What changed
The all-in-cost ceiling for ECB, previously set in March 2012, will remain in force until March 31, 2013. No other ECB policy aspects have been altered. The extension is effective immediately and subject to future review.
What it means for you
Banks and borrowers can continue using the same cost limits for ECB without any new restrictions or relaxations. This provides short-term certainty for ongoing and planned ECB transactions. Lenders should note that the ceiling may be revised after March 2013, so forward planning should account for potential changes.
What you must do
- Inform all constituents and customers about the continued applicability of the existing all-in-cost ceiling until March 31, 2013.

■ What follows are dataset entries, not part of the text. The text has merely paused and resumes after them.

First-principles data

Al(CH₂CHCH₂)(N(CH₃)₂)2 adsorbed on the mixed Al/Rh termination of RhAl(110) | optB88-vdW//rev-vdW-DF2 (remark: the same calculation in rev-vdW-DF2 missed its lab check) | Ead (negative = bound): -3.28 eV | formation energy referenced to solid Al and gas-phase CH₄, NH₃ and H₂: 3.05 eV
clean Si(001)-2×1 with a single Ga atom at the nearest non-bonded equivalent surface site, reaction Si2H6(g) → Si2H5* + H* (dissociative adsorption) at the two atoms of one dimer (bare Si and bare Si), surface cell area 2.36 nm² | rev-vdW-DF2//r²SCAN+rVV10 (remark: r2SCAN+rVV10 missed its lab check on barriers) | activation barrier relative to the adsorbed state: 0.25 eV | saddle-point energy relative to the separated reactants: -0.30 eV | reverse barrier: 2.03 eV | overall reaction barrier, maximum energy rise from any state to a subsequent state: 0.25 eV
an isolated pair of neutral Al and Fe atoms, lowest electronic state found, head-on collision, by centre-of-mass energy | scalar-relativistic PBE0 (remark: not checked against measurements) | turning-point distance for a collision energy of 1000 eV: 0.4381 Å | turning-point distance for a collision energy of 3000 eV: 0.2896 Å
the reactant complex of the gas-phase protolysis TiF4 + (CH3)3CNH2 → Ti((CH3)3CNH)F3 + HF, singlet | PBE0-D3(BJ)//ωB97X-D3(BJ) (remark: not checked against measurements) | enthalpy change from the free reactants at 298 K: -81.0 kJ mol⁻¹
gaseous Pd(OH)2, name: dihydroxopalladium | ωB97X-D3(BJ) | zero-point vibrational energy (ZPVE): 0.707 eV | lowest harmonic vibrational frequency: 107 cm-1 | highest harmonic frequency: 3873 cm-1
Mo(110), with half a layer of O in threefold hollows (2×1), Ru atom (in C8H10O2Ru; bonded to 6 C, and to O and 2 Mo of the surface) of reacted tricarbonyl(2,3-dimethylbutadiene)ruthenium (split into C8H10O2Ru (on Mo and O) and CO (on Mo)), coverage 0.89 per nm² | RPBE ΔSCF on r²SCAN+rVV10 geometries (remark: not checked against measurements; other products may be lower; less sure for a transition metal in a compound) | core-level Ru 3d5/2 binding-energy shift (relative to Ru bonded to 7 C in gaseous Ru(dmbd)(CO)3, after adding the adsorbate-free surface's work function): -1.72 eV
gaseous Mo(NtBu)2(OH), name: bis(tert-butylimido)(hydroxo)molybdenum | r²SCAN-D4//ωB97X-D3(BJ) (remark: not checked against measurements) | vertical ionization energy: 7.36 eV | adiabatic ionization energy: 6.86 eV | VEA: 0.93 eV | EA_ad: 1.15 eV | vertical detachment energy (VDE) of the anion: 1.15 eV
single Ru atom adsorbed on clean TaC(100), adsorption only, no surface reaction | PBEsol (remark: the same calculation in r2SCAN+rVV10 missed its lab check) | energy required to remove the adatom from the surface to vacuum as a free atom: 5.66 eV
Si₂ adsorbed on IrAl(110) exposing both Al and Ir atoms | r²SCAN+rVV10//rev-vdW-DF2 (remark: the same calculation in rev-vdW-DF2 missed its lab check) | reaction energy of formation from gaseous SiH₄ and gaseous H₂: -1.02 eV
monoclinic ZrO2 (P21/c), B on Zr's site, charge -1, B relaxed off the site, like an interstitial beside a vacancy, no free-carrier scattering, 1e20 defects/cm³ | r²SCAN + T-matrix and Boltzmann transport (remark: this method missed its lab check on dopants that give free carriers; the defect's scattering is probably a little low; the host's anharmonic force constants fit less well than usual) | mean phonon scattering rate at 1.5 THz due solely to defect-induced IFC changes: 9.0 ns⁻¹ | mean phonon scattering rate at 2 THz due solely to defect-induced IFC changes: 36 ns⁻¹ | mean phonon scattering rate at 3 THz due solely to defect-induced IFC changes: 150 ns⁻¹ | mean phonon scattering rate at 4 THz due solely to defect-induced IFC changes: 150 ns⁻¹ | mean phonon scattering rate at 6 THz due solely to defect-induced IFC changes: 170 ns⁻¹ | mean phonon scattering rate at 8 THz due solely to defect-induced IFC changes: 200 ns⁻¹
P substituting for Ru at the coincidence interface of RuAl(110) with Si-terminated 3C-SiC(111), one solute atom per 1.64 nm², matched at 13:20 surface cells, rotated by 16.1°, SiC strained by 0.8% and -1.3% | RPBE (remark: the same calculation in r2SCAN missed its lab check; an idealized interface, with no sites tried inside the SiC) | Rice-Wang change in work of separation per solute atom, solute on the RuAl fracture surface (negative if embrittling): -0.99 eV
Ta(NtBu)(NMe2)3 adsorbed on hydroxylated α-Al2O3(0001), with 15.3 bridging OH per nm², coverage 0.73 per nm², intact | r²SCAN+rVV10 | surface deformation energy: 0.30 eV | deformation energy of the adsorbate: 0.96 eV | interaction energy between the distorted adsorbate and distorted surface: -2.38 eV | nonlocal vdW term of the adsorption energy: -0.98 eV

- Ensure all ECB transactions comply with the unchanged policy, including the cost ceiling.
- Monitor RBI announcements for any review or revision of the ceiling after March 2013.
- Maintain records of ECB approvals and cost calculations as per FEMA guidelines.
Who it affects
All Category-I Authorised Dealer Banks, Borrowers availing External Commercial Borrowings, Corporate treasuries and finance teams managing ECB
What is the all-in-cost ceiling for ECB that remains unchanged?
The ceiling specified in A.P. (DIR Series) Circular No. 99 dated March 30, 2012 continues to apply. The circular does not provide the specific rate, but it refers to that earlier circular for details.
When will the current all-in-cost ceiling be reviewed?
The ceiling is extended until March 31, 2013, and will be subject to review after that date. No further details on the review process are given.
Are there any other changes to ECB policy in this circular?
No. All other aspects of ECB policy remain unchanged. Only the all-in-cost ceiling extension is addressed.